▶ [What you need to do]:
In the entries below, find the line with "enthalpy of formation: -2.10 eV per atom" and the line with "remark: doubtful: it"; give again those lines and every line between them, exactly.

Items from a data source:
════════════════

1. CH3CH2CH2C* → CH3CH2CHC* + H* on the Si-terminated (10-11) surface of hexagonal MoSi2: rev-vdW-DF2 C-H distance in the transition state (breaking bond) 1.51 Å, magnitude of the transition state's imaginary frequency (rigid slab) 596 cm-1, net Bader charge on the adsorbate in the transition state -1.63 e, zero-point correction to the forward barrier -0.15 eV
2. the reaction CH2CHCH* + O* → CHCHCH* + OH* on Mo(110): rev-vdW-DF2 C-H distance in the transition state (breaking bond) 1.51 Å, H-O distance in the transition state (forming bond) 1.21 Å, magnitude of the transition state's imaginary frequency (rigid slab) 1342 cm-1, net Bader charge on the adsorbate in the transition state -1.92 e, zero-point correction to the forward barrier -0.10 eV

Calculated properties

1. SrMg2S3 in P-3m1, #164: r2SCAN with spin–orbit coupling E_g (r2SCAN+SOC) 3.00 eV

Simulation summary

PBEsol+SOC predicts that FeLiO3 [R-3] has a largest atomic spin magnetic moment of 2.116 Bohr magnetons and a highest atom-resolved orbital moment m_L in absolute value of 0.002 Bohr magnetons.
DFT-HSE06 predicts that a (11-20)-oriented Rb4SeTe surface [R-3m] (8.7 Å thick) has a computed electronic band gap of 2.16 eV.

Computed values

[RPBE on rescaled r2SCAN geometries] Cu (Fm-3m), B-C pair (interstitial B and interstitial C), 108-site supercell, 1.56 Å apart, sharing 2 host neighbours, B beside 6 Cu, C beside 6 Cu (remark: not checked against measurements; the lone B has another site of nearly the same energy): binding energy (positive for attraction) = 0.330 eV
[r2SCAN+rVV10] Re adatom on free-standing single-layer hexagonal BN with a four-atom vacancy (one N plus its three nearest neighbours) and 6 O-substituted rim atoms (remark: this method missed its lab check; a second code binds it more weakly): E_b at the lowest-energy site, relative to the free atom (positive = bound) = 0.32 eV, ΔE_TS for atom permeation, referenced to the gas-phase atom = 1.07 eV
Computed values

HSE06 gives orthorhombic GeSiO4 (space group Cmmm) (lattice parameters set to ZrSiO4 values) a calculated band gap of 2.34 eV.
PBEsol gives A15 Nb3Al a density of states within about 0.2 eV of the Fermi level of 1.523 states/eV per atom.
PET-MAD-S 1.6 (machine-learned potential) predicts that trigonal InTe2 (space group P-3m1) ((001) plane strained biaxially by +2%) has a volume of 31.4 Å³/atom.
SevenNet-0 (machine-learned potential) gives VZn3 (space group Pm-3m) (-1.5% biaxial strain in the (001) plane) (remark: without LO-TO splitting) a top optical phonon of 221 cm-1.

Simulation summary

Selenium on the bromine site (SeBr) in antifluorite dipotassium hexabromoosmate (site fraction 1/24) was studied in DFT (PBEsol) (remark: doubtful: the result may have an error that comes from the set-up or the analysis), where its density of electronic states g(E) within roughly 0.4 eV on either side of the Fermi level equals 0.448 states/eV per atom.
Within rSCAN, Co2NiSi6 (P-3m1, No. 164) is found to have a density of electronic states g(E) within roughly 0.4 eV on either side of the Fermi level of 0.223 states/eV per atom.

With r2SCAN+rVV10 on r2SCAN geometries, we obtain for one impact of a neutral 25 eV He atom on bare (100) face of Si with tilted dimers in p(2×2) periodicity (incident along the normal, on a line that passes 1.79 Å from Si at the top and 0.84 Å from Si 1.4 Å below the top, slab at 0 K) (remark: not checked against measurements; a longer run might end differently; one trajectory, not a mean) a lasting energy change (of the relaxed slab holding the He and whatever left it, at rest, over the untouched slab and the free projectile) of 2.30 eV.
Computed values

PBEsol run on B interstitial at the (110) twin boundary of MnP-type NiSi, 1.47 solute atoms per nm² (remark: not checked against measurements) finished: segregation energy from the same sort of site in bulk NiSi (negative if bound) (most stable site) = -0.37 eV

First-principles data

## LiCrO2 in C2/c
r2SCAN+U results
enthalpy of formation: -2.36 eV per atom

## Bi2Cu2Se5 in P-3m1, trigonal
r2SCAN+rVV10 results
enthalpy of formation: -0.28 eV per atom

## Zr3Co2Pd2In2Sb in I-4m2, tetragonal
BEEF-vdW results
enthalpy of formation: -0.43 eV per atom

## MgInZrN3 in Pmma, orthorhombic
r²SCAN results
enthalpy of formation: -1.03 eV per atom

## La2NbAg in P4/nmm, tetragonal
r²SCAN results
enthalpy of formation: -0.02 eV per atom

## Mn4Si3 in P-31m, trigonal
r²SCAN results
enthalpy of formation: -0.27 eV per atom

## PbAuInO5 in P-4c2
r2SCAN+rVV10 results
enthalpy of formation: -1.01 eV per atom

## La2Ni2Se5 in Cmc21, orthorhombic
r2SCAN+rVV10 results
enthalpy of formation: -1.40 eV per atom

## SrZr2As3 in P-3m1, trigonal
SCAN results
enthalpy of formation: -1.30 eV per atom

## Ba4Mn2TaSbO11F in I41md, tetragonal
r²SCAN results
enthalpy of formation: -2.81 eV per atom

## MgSbTe in R3m, rhombohedral
r2SCAN+rVV10 results
enthalpy of formation: -0.65 eV per atom

## Y4TiSb5 in P-3m1
r2SCAN+rVV10 results
enthalpy of formation: -1.22 eV per atom

## CaNb2S6 in P21/c, monoclinic
r²SCAN results
enthalpy of formation: -1.31 eV per atom

## Cr2VO5 in P21/c, monoclinic
r2SCAN+U results
enthalpy of formation: -2.38 eV per atom

## AlMo3O6 in C2/m, monoclinic
r²SCAN results
enthalpy of formation: -2.10 eV per atom

## VO(OH) in Pna21, orthorhombic
r²SCAN results
enthalpy of formation: -2.04 eV per atom

## Ir4B in P21/m, monoclinic
r²SCAN results
enthalpy of formation: -0.07 eV per atom

## SrIn2GeO6 in P21/c, monoclinic
r²SCAN results
enthalpy of formation: -2.12 eV per atom

## Sc2NiGa in Fm-3m, cubic
r²SCAN results
enthalpy of formation: -0.55 eV per atom

## Be19B2C9 in P63mc
r2SCANh results
enthalpy of formation: -0.24 eV per atom

## HfCO4 in I41/amd
r2SCAN+rVV10 results
enthalpy of formation: -2.53 eV per atom

## PdOs2O6 in Immm, orthorhombic
r²SCAN results
enthalpy of formation: -0.94 eV per atom

## TeSO in P1, triclinic
r2SCAN+rVV10 results
enthalpy of formation: -0.55 eV per atom

## V6Rh7Bi7 in P1
r2SCAN+rVV10 results
enthalpy of formation: -0.12 eV per atom

## AsP in P213, cubic
r²SCAN results
enthalpy of formation: 0.09 eV per atom

## Sc2MoN in Pmm2, orthorhombic
r²SCAN results
enthalpy of formation: -1.08 eV per atom

## Nb5S2 in I4/mmm
r2SCAN+rVV10 results
enthalpy of formation: -0.68 eV per atom

## Sb2O5 in C2/c, monoclinic
r²SCAN results
enthalpy of formation: -1.42 eV per atom
lab value: formation enthalpy -971.9 kJ/mol (298 K, Barin thermochemical tables)

## Be3(BO3)(CO3)(OH) in P21
HSE results
enthalpy of formation: -2.27 eV per atom

## BaLa5Ir3 in P21/m, monoclinic
r²SCAN results
enthalpy of formation: -0.56 eV per atom

## Li2NiGeO4 in Imma, orthorhombic
r2SCAN+U results
enthalpy of formation: -1.92 eV per atom

## CrMoO3 in P-3, trigonal
r2SCAN+U results
enthalpy of formation: -2.14 eV per atom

tetragonal LaAgO (space group P4/nmm), (100) surface plane, 6.0 Å thick
functional: HSE06
remark: doubtful: it includes the strain energy of another functional's geometry
specific surface energy: 0.76 J/m^2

Simulation summary

r²SCAN+rVV10 run on HBr on α-cristobalite SiO₂(101) with 4.9 single silanols per nm², adsorbed without dissociation, 0.61/nm² finished: shortest H-bond distance r(H···O), adsorbate Br-H donor = 1.55 angstrom, largest Br-H bond length change upon adsorption = 0.080 angstrom
r²SCAN+rVV10 run on borazine adsorbed on hydroxylated α-Al2O3(0001), with 15.3 bridging OH per nm², adsorbed without dissociation, 0.73/nm² finished: shortest H-bond distance r(H···O), adsorbate N-H donor = 1.90 angstrom, largest N-H bond length change upon adsorption = 0.017 angstrom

Compound & Functional & Remark & Result \\
\hline
YLF(101) (scheelite type) with a platinum(001) overlayer & r²SCAN+rVV10 & this method failed a lab check: a work of adhesion's change between two substrates & work of separation 0.54 J/m²; work of adhesion (at most twice the metal's surface energy) 0.54 J/m²; contact angle 142 degrees \\
trinickel silicide (100)/t-ZrO2(001) interface & r²SCAN+rVV10 & - & shortest distance across 1.94 Å; interface dipole 0.41 eV \\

Simulation summary

interstitial C in a stack of amorphous HfO$_2$ between TiN(001) electrodes with 5.2 extra O per nm², 8.6×10¹³ defects/cm² in the electrode's outermost atomic layer at interface 1
functional: hybrid DFT (HSE06)
remark: one site in one model; includes another atom's leaving its site; includes a wider rearrangement of the stack; only its sign was checked against measurements
ΔΦ$_e$, positive for increasing effective work function: -0.08 eV

Cl on N's site in a stack of monoclinic ZrO2(010) between TiN(001) electrodes with 5.5 more O per nm², in the electrode's outer plane at interface 1, at a site bonded to 5 Ti, 9.2×10¹³ per cm²
functional: DFT (PBEsol)
remark: one site in one model; includes a wider rearrangement of the stack; another form of the defect shifts it differently; only its sign was checked against measurements
ΔΦ$_e$, positive for increasing effective work function: -0.09 eV

substitutional H at the O site in an amorphous HfO$_2$ stack between W(110) electrodes with 6.2 extra O/nm², interface 1, 1.3 Å from the electrode's outermost plane, site bonded to 1 Hf and 2 W, 8.8×10¹³ /cm²
functional: hybrid DFT (HSE06)
remark: one site in one model; only its sign was checked against measurements
ΔΦ$_e$, positive for increasing effective work function: -0.08 eV

Cl on O's site in a stack of orthorhombic Hf0.5Zr0.5O2 between TiN(111) electrodes with 5.6 more O per nm², 1.5 Å from the electrode's outer plane at interface 1, at a site bonded to 2 Hf + 3 Ti, 6.3×10¹³ per cm²
functional: DFT (PBEsol)
remark: one site in one model; the oxide holds a little charge at the Fermi level; only its sign was checked against measurements
ΔΦ$_e$, positive for increasing effective work function: -0.04 eV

HISS run on Mg5Rh2Pt (Pbam) finished: electronic density of states near the Fermi level (within about 0.4 eV) = 0.298 states/eV per atom
r2SCAN+D3(BJ) run on TiPdSi (Pnma), Si-site Al (Al_{Si}), on 1 of 8 sublattice sites finished: calculated highest occupied to lowest unoccupied eigenvalue gap = 0.000 eV
HSE06 run on Ta5TiIn2 (I4/mmm) finished: calculated energy band gap = 0.00 eV
SevenNet-0 (machine-learned potential) run on YBi2ScO6 (P1) finished: cell volume per atom = 15.5 Å3/atom
PBEsol run on V4Cr3Ru (Pmmm) finished: formation energy = -0.19 eV per atom
PBEsol run on Ti6PtAu (Pm-3), Au-site Cu (Cu_{Au}), on 1 of 4 sublattice sites finished: substitutional energy = 1.41 eV
HSEsol run on ScBiSb2Se6, neutral vacant Se site (Va_{Se}) (site 6 of 6) in a sheet, 20 atoms per supercell finished: calculated largest gap near EF = 0.960 eV, calculated highest occupied to lowest unoccupied eigenvalue gap = 0.960 eV
r2SCAN+rVV10 run on HNiOCl (P63mc) finished: net magnetic moment μ = 0.50 Bohr magnetons per atom
vdW-DF2 run on Sr2BN2F (Pnma), B-site Al (Al_{B}), x_Al = 12.5% finished: calculated largest gap near EF = 2.009 eV, calculated highest occupied to lowest unoccupied eigenvalue gap = 2.009 eV
PBEsol run on CsNaPo (P4/nmm) (remark: without LO-TO splitting) finished: highest optical phonon frequency at Γ = 166 1/cm
mBEEF run on Mg2CuNiGe2, (010)-oriented film, ~12 Å thick ({001} of the parent tetragonal lattice), outermost Mg replaced by Zn finished: work function = 4.53 eV
r²SCAN run on ordered In0.5Al0.5P0.5As0.5 (Pmm2), neutral As-on-In antisite (As_{In}) (next to 2 As and 2 P), 32-atom simulation cell, with respect to the elemental phases finished: formation energy = 2.22 eV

Calculations on Pnma SrNbO3(010) on Cmcm LaRh(010) with r2SCAN+rVV10 yield an ideal work of separation of 2.86 J/m2, a shortest nearest-neighbour distance across the interface of 2.61 Å and a work function of SrNbO3 minus that of LaRh of -0.831 eV.
Calculations on HfTa3Si2 (space group No. 42) with r2SCAN yield a mass density of 13.04 g cm⁻³, an energy relative to competing phases of 34 meV/atom, an atomization energy per atom of 7.22 eV per atom and a N(EF) of 0.54 per eV per atom.
Calculations on La2O3 (110) (Ia-3)/AlInAs2 (100) (P-4m2) [zincblende (110)], coincidence cell 2 with r2SCAN+rVV10 yield an ideal work of separation of 1.88 J/m2, a shortest nearest-neighbour distance across the interface of 1.75 Å and an interfacial dipole shift of -2.99 eV.
Calculations on Nb (100) (Im-3m)/TaN (100) (Fm-3m) with r2SCAN+rVV10 yield an ideal work of separation of 3.01 J/m2, a shortest nearest-neighbour distance across the interface of 2.22 Å and a work function of Nb minus that of TaN of 0.509 eV.
With r2SCAN+rVV10 with HSE06 band edges, we obtain for CaF2 (111) (Fm-3m) on MgGeO3 (11-1) (C2/c) a ΔEv (CaF2 relative to MgGeO3) of -2.09 eV and a ΔEc (CaF2 relative to MgGeO3) of 2.82 eV.
Calculations on a NdMg2 (110) (Fd-3m)/CdSnAs2 (110) (I-42d) stack with r2SCAN+rVV10 with HSE06 band edges (remark: this method failed a lab check: a barrier's change between two metals on one substrate; 4f levels left out) yield an Ec − EF at the interface of -0.287 eV and an EF − Ev at the interface of 0.478 eV.
Calculations on a VNi3 (101) (I4/mmm)/B6As (10-11) (R-3m) stack with r2SCAN+rVV10 with HSE06 band edges (remark: this method failed a lab check: a barrier's change between two metals on one substrate) yield an Ec − EF at the interface of 1.57 eV and an EF − Ev at the interface of 1.82 eV.
With r2SCAN+rVV10, we obtain for CaF2 (111) covered by Ni (111) an interfacial distance of 2.24 Å.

Formula & Space group & System & Method & Remark & Cell volume per atom [Å³/atom] & experiment \\
\hline
HfV4C3 & P63/mmc & - & GFN1-xTB (tight binding) & doubtful: it relaxed to a cell whose proportions differ from the given one's by over 8% & 10.8 & - \\
Cd$_4$SSe$_2$Te & P3m1 & - & DFT-PBE & - & 30.1 & - \\
PbGe & F-43m & - & PET-OMAD-S (machine-learned potential) & - & 31.6 & - \\
Li2TaNbO6 & R-3 & - & PET-OMat-S (machine-learned potential) & - & 11.0 & - \\
R8 elemental silicon & R-3 & - & Stillinger-Weber (force field) & - & 18.0 & Si (Fd-3m): volume = 20.02 Å³/atom (298 K, diffraction) \\
InGa$_3$Al$_2$N$_6$ & P-4m2 & under biaxial strain of -1.5% in the (001) plane & MACE-MPA-0 (machine-learned potential) & - & 11.8 & - \\
ScVIr$_6$B & F-43m & - & MACE-MPA-0 (machine-learned potential) & - & 14.0 & - \\
Mn$_3$Pt & Pm-3m & - & DFT-PBEsol & not the ground state & 11.6 & - \\
NbV$_4$C$_3$ & P6$_3$/mmc & external pressure of 5 GPa & MACE-MPA-0 (machine-learned potential) & - & 10.8 & - \\
ordered Ta$_{0.2}$Nb$_{0.8}$N & Amm2 & under biaxial strain of +2.4% in the (010) plane & DFT-PBEsol & - & 11.0 & - \\
TaV$_6$N$_7$ & R-3 & - & MACE-MPA-0 (machine-learned potential) & - & 8.9 & - \\
Sr$_2$InTaO$_6$ & Fm-3m & - & SevenNet-0 (machine-learned potential) & - & 14.1 & volume = 13.84 Å³/atom (diffraction) \\
NbCo$_2$Ni & P4/mmm & - & DFT-PBEsol & - & 11.6 & - \\
FeCo$_3$ & Cmmm & under biaxial strain of -1.2% in the (001) plane & MACE-MPA-0 (machine-learned potential) & - & 11.1 & - \\
orthorhombic AuTe2I & Pmma, No. 51 & +1.5% uniaxial strain along [001] & PET-MAD-S 1.6 (machine-learned potential) & - & 32.0 & unstrained AuTe2I (Pmma): volume = 30.24 Å³/atom (diffraction) \\
Sc$_2$ZrAs$_2$S$_2$ & Pmmm & under biaxial strain of +1.5% in the (010) plane & DFT-PBEsol & - & 21.2 & - \\
Cu$_2$O (dicopper oxide) & Pn-3m & under biaxial strain of +1.2% in the (110) plane & DFT-PBEsol & - & 12.6 & unstrained Cu2O (Pn-3m): volume = 12.97 Å³/atom (diffraction) \\
CdZnSeTe & P3m1 & - & DFT-PBEsol & - & 28.1 & - \\
Sc$_2$AlN$_3$ & Immm & under biaxial strain of +3% in the (001) plane & DFT (LDA) & - & 10.6 & - \\
V12AlSn3 & Pmmm & +0.75% biaxial strain in the (100) plane & PET-OMat-S (machine-learned potential) & - & 15.0 & - \\
Ca$_2$H$_2$ClBr & P4mm & under biaxial strain of -2% in the (001) plane & PET-MAD-S 1.6+D3(BJ) (machine-learned potential) & - & 17.8 & - \\
ordered Ge$_{0.25}$Si$_{0.75}$ & P2/m & under biaxial strain of -2.4% in the (100) plane & DFT (LDA) & - & 19.7 & - \\
Cd3Sn2MgS6 & P4mm & - & rVV10 & - & 25.7 & - \\
C$_3$Si & R3m & - & SevenNet-l3i5 (machine-learned potential) & - & 8.0 & - \\
AlB3N4 & Pm & - & GFN1-xTB (tight binding) & - & 8.0 & - \\
ScLuO3 & P3m1 & +2.4% biaxial strain in the (0001) plane & DFT-PBEsol & - & 11.8 & - \\
half-Heusler TbNiSb & F-43m & - & MACE-MPA-0 (machine-learned potential) & - & 21.6 & volume = 21.11 Å³/atom (diffraction) \\
Ir$_2$Ni$_2$SiGe$_3$ & Pm & - & DFT-PBE & - & 14.6 & - \\
PdNiSi$_2$ & Pmn2$_1$ & - & SevenNet-l3i5 (machine-learned potential) & - & 13.7 & - \\
ordered Cd$_{0.5}$Zn$_{0.5}$Te & P-4m2 & under biaxial strain of -1% in the (001) plane & PW91 & - & 32.1 & - \\
In$_2$GaAlN$_4$ & Fmm2 & - & GFN1-xTB (tight binding) & - & 14.7 & - \\
ordered Sc$_{0.5}$In$_{0.5}$N & P4/mmm & [110] axis strained uniaxially by -1% & SevenNet-l3i5+D3(BJ) (machine-learned potential) & - & 11.9 & - \\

Ti3Au2Al (space group P4/mmm, tetragonal) was studied in DFT (r2SCAN), where its intraband plasma frequency equals 4.58 eV, its rms Fermi velocity ⟨v_F²⟩^(1/2) equals 4.87 ×10⁵ m/s, its ρ0λ product equals 12.5 ×10⁻¹⁶ Ω m², its lowest plasma frequency ωp equals 2.91 eV, its largest principal value of ωp equals 5.22 eV and its resistivity scaling figure of merit ρλ for the best axis equals 9.84 ×10⁻¹⁶ Ω m².
SrNiZn2Ga (space group Imm2, orthorhombic) was studied in DFT (r2SCAN), where its intraband plasma frequency equals 5.00 eV, its rms Fermi velocity ⟨v_F²⟩^(1/2) equals 6.47 ×10⁵ m/s, its ρ0λ product equals 13.1 ×10⁻¹⁶ Ω m², its lowest plasma frequency ωp equals 4.18 eV, its largest principal value of ωp equals 5.45 eV and its resistivity scaling figure of merit ρλ for the best axis equals 11.2 ×10⁻¹⁶ Ω m².
Within r²SCAN+rVV10, AuGeSb (space group C2, monoclinic) is found to have an intraband plasma frequency of 0.67 eV, an rms Fermi velocity ⟨v_F²⟩^(1/2) of 3.81 ×10⁵ m/s, a ρ0λ product of 448 ×10⁻¹⁶ Ω m², a lowest plasma frequency ωp of 0.33 eV, a largest principal value of ωp of 0.83 eV and a resistivity scaling figure of merit ρλ for the best axis of 307 ×10⁻¹⁶ Ω m².
Within r²SCAN+rVV10, Mn4CrTe8 (space group C2/m) is found to have an intraband plasma frequency of 2.75 eV, an rms Fermi velocity ⟨v_F²⟩^(1/2) of 4.64 ×10⁵ m/s, a ρ0λ product of 31.9 ×10⁻¹⁶ Ω m², a lowest plasma frequency ωp of 2.53 eV, a largest principal value of ωp of 2.96 eV and a resistivity scaling figure of merit ρλ for the best axis of 28.2 ×10⁻¹⁶ Ω m².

{"compound": "Ta2Mo2Co11Ni", "space_group": "Amm2", "method": "PBEsol", "magnetic moment [μB/atom]": 0.16}
{"compound": "MnCoPd3Ni3", "space_group": "P-4m2", "method": "PBEsol", "magnetic moment [μB/atom]": 1.05}
{"compound": "MnCoNi4Al4", "space_group": "P4mm", "method": "LAK", "magnetic moment [μB/atom]": 0.54}
{"compound": "NdTe", "space_group": "Fm-3m", "method": "HSE06", "magnetic moment [μB/atom]": 1.64}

First-principles data

BaPbTi₂O₆ in R3m / HSE06 / computed band gap 3.74 eV
Ge₂SiO₆ in C2 / DD-r2SCANH with spin-orbit coupling / computed band gap 8.39 eV
TlGaSiTe₄ in I-4 / r2SCAN / computed band gap 1.44 eV
LuCuGe in Pnma / PBEsol / computed band gap 0.00 eV
Na₂HfO₃ in C2/c / HSE06 / computed band gap 6.38 eV
FeBe₃Al₂ in R-3m / r2SCAN / computed band gap 0.00 eV
Al2SeS in R3m / optB88-vdW / computed band gap 1.36 eV
K2ZnBr4 in P21/m / r2SCAN / computed band gap 4.28 eV
LiMgH₃ in R3c / HSE06 / computed band gap 5.14 eV
TlInBr4Cl2 in C2 / HSE06 / computed band gap 2.68 eV
Na7O2Cl3 in I4/mmm / HSE06 / computed band gap 3.58 eV
BiCl3 in R-3 / HSE06+D3 / computed band gap 4.02 eV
[r2SCAN] RbK2ReO4 (I-4) (remark: doubtful): m_h* (harmonic average over directions) = 5.408 m₀
[GLLB-SC] Ti2CN4 (P-3m1): m_h* (harmonic average over directions) = 3.265 m₀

════════════════

▶ [Answer section]:
enthalpy of formation: -2.10 eV per atom

## VO(OH) in Pna21, orthorhombic
r²SCAN results
enthalpy of formation: -2.04 eV per atom

## Ir4B in P21/m, monoclinic
r²SCAN results
enthalpy of formation: -0.07 eV per atom

## SrIn2GeO6 in P21/c, monoclinic
r²SCAN results
enthalpy of formation: -2.12 eV per atom

## Sc2NiGa in Fm-3m, cubic
r²SCAN results
enthalpy of formation: -0.55 eV per atom

## Be19B2C9 in P63mc
r2SCANh results
enthalpy of formation: -0.24 eV per atom

## HfCO4 in I41/amd
r2SCAN+rVV10 results
enthalpy of formation: -2.53 eV per atom

## PdOs2O6 in Immm, orthorhombic
r²SCAN results
enthalpy of formation: -0.94 eV per atom

## TeSO in P1, triclinic
r2SCAN+rVV10 results
enthalpy of formation: -0.55 eV per atom

## V6Rh7Bi7 in P1
r2SCAN+rVV10 results
enthalpy of formation: -0.12 eV per atom

## AsP in P213, cubic
r²SCAN results
enthalpy of formation: 0.09 eV per atom

## Sc2MoN in Pmm2, orthorhombic
r²SCAN results
enthalpy of formation: -1.08 eV per atom

## Nb5S2 in I4/mmm
r2SCAN+rVV10 results
enthalpy of formation: -0.68 eV per atom

## Sb2O5 in C2/c, monoclinic
r²SCAN results
enthalpy of formation: -1.42 eV per atom
lab value: formation enthalpy -971.9 kJ/mol (298 K, Barin thermochemical tables)

## Be3(BO3)(CO3)(OH) in P21
HSE results
enthalpy of formation: -2.27 eV per atom

## BaLa5Ir3 in P21/m, monoclinic
r²SCAN results
enthalpy of formation: -0.56 eV per atom

## Li2NiGeO4 in Imma, orthorhombic
r2SCAN+U results
enthalpy of formation: -1.92 eV per atom

## CrMoO3 in P-3, trigonal
r2SCAN+U results
enthalpy of formation: -2.14 eV per atom

tetragonal LaAgO (space group P4/nmm), (100) surface plane, 6.0 Å thick
functional: HSE06
remark: doubtful: it includes the strain energy of another functional's geometry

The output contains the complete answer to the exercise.